Drug syndicates feed on the vulnerabilities of the poor by offering them a product that gives temporary distractions from the drudgery of life and at the same time, serve as the immediate hand against state security forces who harass them and sometimes, even extort monies from them. We often hear of drug lords being praised and being worshipped like matinee idols by the poor who see them as living Robin hoods figures.
The relationship then of these syndicates and the addicted masses can be described as a dependency, not just because of hallucinogens, but based on economics, and security. Those who are at the bottom rung of society get the least amount of government services. Drug syndicates prove their importance to the community by filling in the vacuum. Often, they extend economic assistance to the poor, providing much needed funds in terms of loans and employment opportunities. Unemployed segments of the youth serve as valuable components in the syndicates’ supply chain.
Poor communities recognize the extrinsic value drug syndicates provide for them. Their swift brand of justice attracts those who do not have enough monies to exact justice and likewise, those who are harassed or harangue by state security forces often call upon syndicate members to provide them comfort.
In some communities, drug syndicate members serve as community rules enforcers, especially those in far-flung towns and cities. Syndicates serve as invisible governments for individuals who, due to their economic conditions, most often get the brunt end of almost everything.

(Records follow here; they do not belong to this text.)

1. La6S2Se3Sn (space group C2/m, #12): r²SCAN+rVV10 DOS(EF) 0.44 per eV per atom
2. Ge4PtRh (space group C2/c, #15): r²SCAN DOS(EF) 0.33 per eV per atom
3. KLiSe3U (space group Cmcm, #63): r²SCAN+rVV10 DOS(EF) 0.34 per eV per atom
4. Cr5N4Ta3 (space group P4mm, #99): r²SCAN DOS(EF) 0.26 per eV per atom
5. BaAu3Sb (space group Cmcm): r²SCAN+rVV10 DOS(EF) 0.29 per eV per atom
6. Al2B2Co5Si (space group P4/mbm, #127): r²SCAN DOS(EF) 0.31 per eV per atom
7. MoSe10Ta4 (space group R3m, #160): r²SCAN+rVV10 DOS(EF) 0.39 per eV per atom
8. Ca2Ga5Ir3 (space group Ibam, #72): r²SCAN DOS(EF) 0.49 per eV per atom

DFT results

When K3FeO3 [C2/m, No. 12] is calculated with Boltzmann equation in r²SCAN (remark: without scattering by spins), the lattice thermal conductivity anisotropy κ_max/κ_min at 300 K (r2SCAN) is 1.57, the κ_lat along the lowest-conductivity axis (T = 300 K, r²SCAN) is 1.10 W m-1 K-1 and the average lattice thermal conductivity at 300 K from the Boltzmann transport equation with r2SCAN is 1.36 W m-1 K-1.

When Rb3FeO3 [C2/m, No. 12] is calculated with Boltzmann equation in r²SCAN (remark: without scattering by spins), the lattice thermal conductivity anisotropy κ_max/κ_min at 300 K (r2SCAN) is 1.6, the κ_lat along the lowest-conductivity axis (T = 300 K, r²SCAN) is 0.72 W m-1 K-1 and the average lattice thermal conductivity at 300 K from the Boltzmann transport equation with r2SCAN is 0.93 W m-1 K-1.

We ran Boltzmann equation in r²SCAN on molybdenum(III) oxide (Mo2O3) [R-3c, No. 167] (remark: without scattering by electrons) and found that its lattice thermal conductivity anisotropy κ_max/κ_min at 300 K (r2SCAN) is 1.41, its κ_lat along the lowest-conductivity axis (T = 300 K, r²SCAN) is 34.46 W m-1 K-1 and its average lattice thermal conductivity at 300 K from the Boltzmann transport equation with r2SCAN is 39.13 W m-1 K-1.

When Cu3AsSe2S2 [Pmn21, No. 31] is calculated with Boltzmann equation in r²SCAN (remark: without scattering by electrons), the lattice thermal conductivity anisotropy κ_max/κ_min at 300 K (r2SCAN) is 1.23, the κ_lat along the lowest-conductivity axis (T = 300 K, r²SCAN) is 2.31 W m-1 K-1 and the average lattice thermal conductivity at 300 K from the Boltzmann transport equation with r2SCAN is 2.65 W m-1 K-1.

We ran Boltzmann equation in r²SCAN on La6Ge3N2 [I4/mmm, No. 139] (remark: without scattering by electrons; metallic, and in good metals electrons carry most of the heat; the lattice part leaves out scattering by electrons, so may be too high) and found that its lattice thermal conductivity anisotropy κ_max/κ_min at 300 K (r2SCAN) is 1.55, its κ_lat along the lowest-conductivity axis (T = 300 K, r²SCAN) is 1.15 W m-1 K-1 and its average lattice thermal conductivity at 300 K from the Boltzmann transport equation with r2SCAN is 1.57 W m-1 K-1.

We ran Boltzmann equation in r²SCAN on pyrophanite (manganese titanate) (remark: without scattering by spins) and found that its lattice thermal conductivity anisotropy κ_max/κ_min at 300 K (r2SCAN) is 1.15, its κ_lat along the lowest-conductivity axis (T = 300 K, r²SCAN) is 7.16 W m-1 K-1 and its average lattice thermal conductivity at 300 K from the Boltzmann transport equation with r2SCAN is 7.86 W m-1 K-1.

When Mg3IrO6 [R-3] is calculated with Boltzmann equation in r²SCAN (remark: without scattering by spins), the lattice thermal conductivity anisotropy κ_max/κ_min at 300 K (r2SCAN) is 1.09, the κ_lat along the lowest-conductivity axis (T = 300 K, r²SCAN) is 5.12 W m-1 K-1 and the average lattice thermal conductivity at 300 K from the Boltzmann transport equation with r2SCAN is 5.43 W m-1 K-1.

When Ac2MnO5 [Pnma, No. 62] is calculated with Boltzmann equation in r²SCAN (remark: without scattering by spins), the lattice thermal conductivity anisotropy κ_max/κ_min at 300 K (r2SCAN) is 1.98, the κ_lat along the lowest-conductivity axis (T = 300 K, r²SCAN) is 1.22 W m-1 K-1 and the average lattice thermal conductivity at 300 K from the Boltzmann transport equation with r2SCAN is 1.76 W m-1 K-1.

When NiVO4 [C2/m, No. 12] is calculated with Boltzmann equation in r²SCAN (remark: without scattering by electrons or spins), the lattice thermal conductivity anisotropy κ_max/κ_min at 300 K (r2SCAN) is 1.85, the κ_lat along the lowest-conductivity axis (T = 300 K, r²SCAN) is 5.79 W m-1 K-1 and the average lattice thermal conductivity at 300 K from the Boltzmann transport equation with r2SCAN is 8.83 W m-1 K-1.

When Na3NiO3 [P-1, No. 2] is calculated with Boltzmann equation in r²SCAN (remark: without scattering by spins), the lattice thermal conductivity anisotropy κ_max/κ_min at 300 K (r2SCAN) is 1.25, the κ_lat along the lowest-conductivity axis (T = 300 K, r²SCAN) is 2.35 W m-1 K-1 and the average lattice thermal conductivity at 300 K from the Boltzmann transport equation with r2SCAN is 2.65 W m-1 K-1.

Thus, it is not the product that ties drug syndicates and communities together– it is a relationship based on tangible economic, social and security-related benefits. Entangling the link which defines the dyad of syndicates and communities is the one thing that government must first address, before anything else.
Syndicates must be exposed for what they really are–leeches that feed on the blood of the poor and the weak, and opportunists who assume the social role which government is supposed to do.

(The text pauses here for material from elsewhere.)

Simulation summary

[r²SCAN+rVV10 and r²SCAN] MgP2Sr2 in Cmc21, No. 36 (remark: signs depend on the cell's orientation): piezoelectric constant e15 = -0.01 C/m², piezoelectric constant e24 = -0.34 C/m², piezoelectric constant e31 = 0.09 C/m², piezoelectric constant e32 = -0.36 C/m², piezoelectric constant e33 = 0.39 C/m²
[DFT-r2SCAN] AlGaO3 in Pna21, No. 33: vibrational free energy at 50 K = 81 meV per atom, vibrational free energy at 100 K = 81 meV per atom, vibrational free energy at 200 K = 75 meV per atom, vibrational free energy at 298 K = 64 meV per atom, vibrational free energy at 600 K = -5 meV per atom, vibrational free energy at 1000 K = -149 meV per atom
[DFT-r2SCAN] Ba3Cl3F6In in P63/m, No. 176, at a temperature of 300 K: median group velocity of heat-carrying phonons along the direction of highest thermal conductivity = 1.6 km/s, median phonon lifetime (heat-carrying modes, κ_max direction) = 8.5 ps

Realizing this, we find that solutions to the drug proliferation problem assume two natures: first, deprive these syndicates of their mass bases by government intervention, especially in economic and social matters which affect the lives of community members. Heighten the presence of health workers in communities. Devote more time in assisting drug dependents during their harrowing addiction phase and provide job opportunities to community members.

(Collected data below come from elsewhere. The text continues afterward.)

crystal	space group	case	measured	method	remark	magnetic moment [μB per atom]
CrSeS	P3m1	on the lattice of VSeS	-	SCAN	-	0.77
FePd$_{4}$Zn	No. 123	shear strain of +2.4% between the [110] and [001] directions	-	PBEsol	not the ground state	0.00
Rh8Co	I4/mmm	at 4 GPa	-	BEEF-vdW	-	0.20
CrIn$_{12}$	No. 204	-	-	PBEsol+SOC	not the ground state	0.27
Fe$_{3}$MnPtNi$_{7}$	No. 47	-	-	r²SCAN+rVV10	-	1.57
SrCuMnGe$_{2}$	No. 119	-	-	HSEsol	-	0.82
VSnO$_{2}$	No. 166	-	-	LDA	-	0.46
BaCaMn$_{4}$As$_{4}$	No. 6	(001)-plane biaxial strain: -1%	-	PBEsol	doubtful: the result may have an error that comes from the set-up or the analysis	0.00
URhGa	No. 189	-	saturation moment per atom 0.39 μB (1.8 K, spontaneous magnetisation along c)	LDA	-	0.52
Co$_{2}$Pt	No. 63	parallel (FM) spin order	-	mBEEF	-	1.38
Ta$_{2}$Fe$_{3}$Al	No. 123	-	-	PBEsol	-	0.16
MoCo$_{5}$	No. 65	-	-	BEEF-vdW	-	0.86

According to r2SCAN, CoCuNiSi3 (R3m) has a density of states within about 0.4 eV of the Fermi level of 0.441 states/eV per atom.
At the r2SCAN+rVV10 level, HfTaS2Se2 (Cm, monoclinic) shows a volume of 22.1 Å³/atom.
According to r2SCAN, B2AsP (P-4m2, tetragonal) (4/4 superlattice) has an onset of strong absorption (10 per μm) of 3.625 eV, a reflectance at 589 nm of 27.36 %, a refractive index at 589 nm of 3.193, an extinction coefficient at 589 nm of 0.002, a refractive index at 193 nm of 3.320 and an extinction coefficient at 193 nm of 4.332.
According to SG4, BaCaMg4Sb4 (Cmmm, orthorhombic) (1/1 superlattice) has a formation energy of -0.62 eV/atom.
At the rSCAN level, LiHg2InS4 (I-4, tetragonal) shows a hole mass (harmonic mean over directions) of 0.527 m_e.
At the PBEsol level, HfVSe4 (P-3m1, trigonal) shows a net magnetic moment of 0.18 μB/atom.
In the lab, ZnSe (F-43m) shows a volume of 22.76 Å³/atom (diffraction). At the PBEsol+D3(BJ) level, zinc-blende ZnSe (F-43m) shows a volume of 21.6 Å³/atom.
At the r2SCAN+D3(BJ) level, a freestanding sheet of Ti2PSe2 (bilayer, one layer rotated by 180°, Se directly above P) shows a lattice constant a of 3.502 Å, a mean distance to the nearest neighbour of 2.501 Å, a height between the outermost atoms of 14.95 Å and a spacing of the two layers' centres of 8.999 Å.
At the PBEsol level, MoWCr2Ni2 (Pmma, orthorhombic) (2/2 superlattice) shows a volume of 12.2 Å³/atom.
At the r2SCAN level, YNiCuZn (R3m) shows a lattice constant a of 4.160 Å, a lattice constant c of 13.52 Å, a density of 6.797 g/cm³, a mean distance to the nearest neighbour of 2.521 Å and a mean distance from Zn to its 6 nearest neighbours of 2.454 Å.
When Ti2Cu3 (I4/mmm) is measured, the volume is 13.77 Å³/atom (diffraction). According to EAM (force field), Ti2Cu3 (I4/mmm, tetragonal) has a volume of 14.2 Å³/atom.
According to r2SCAN, SnPbTe2 (P-6m2, hexagonal) (2/2 superlattice) has a density of states within about 0.4 eV of the Fermi level of 0.126 states/eV per atom.
According to TASK, a freestanding sheet of PbAt2 (two monolayers stacked with a 180° twist, astatine above astatine) has an electron affinity of 2.88 eV.
At the r2SCAN level, GeSc2S2Te2 (Imm2, orthorhombic) shows a lattice constant a of 5.488 Å, a lattice constant b of 5.746 Å, a lattice constant c of 11.18 Å, a density of 4.541 g/cm³, a mean distance to the nearest neighbour of 2.578 Å and a mean distance from Sc to its 6 nearest neighbours of 2.783 Å.
At the r2SCAN level, MgCdAt4 (I-4) (3 + 3 superlattice) shows a calculated band gap of 2.37 eV.
At the SG4 level, Cu3Ag3In2 (R-3m) (1 + 1 superlattice) shows a volume of 15.8 Å³/atom.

Second, government must treat these syndicates as enterprises which existence depends on the laws of the market. Hence, producers would not dare produce supply without assured markets and financiers also depend their funding based on returns.
What this administration did was the opposite. Instead of marshaling communities to their side, state security forces alienated these poor communities thru Oplan Tokhang. Tokhang disrupted the lives of the poor with a series of violent actions meant to dismantle the syndicates’ grassroots machinery. Termed as “clearing operations” it failed to destroy the machinery because of continued community support.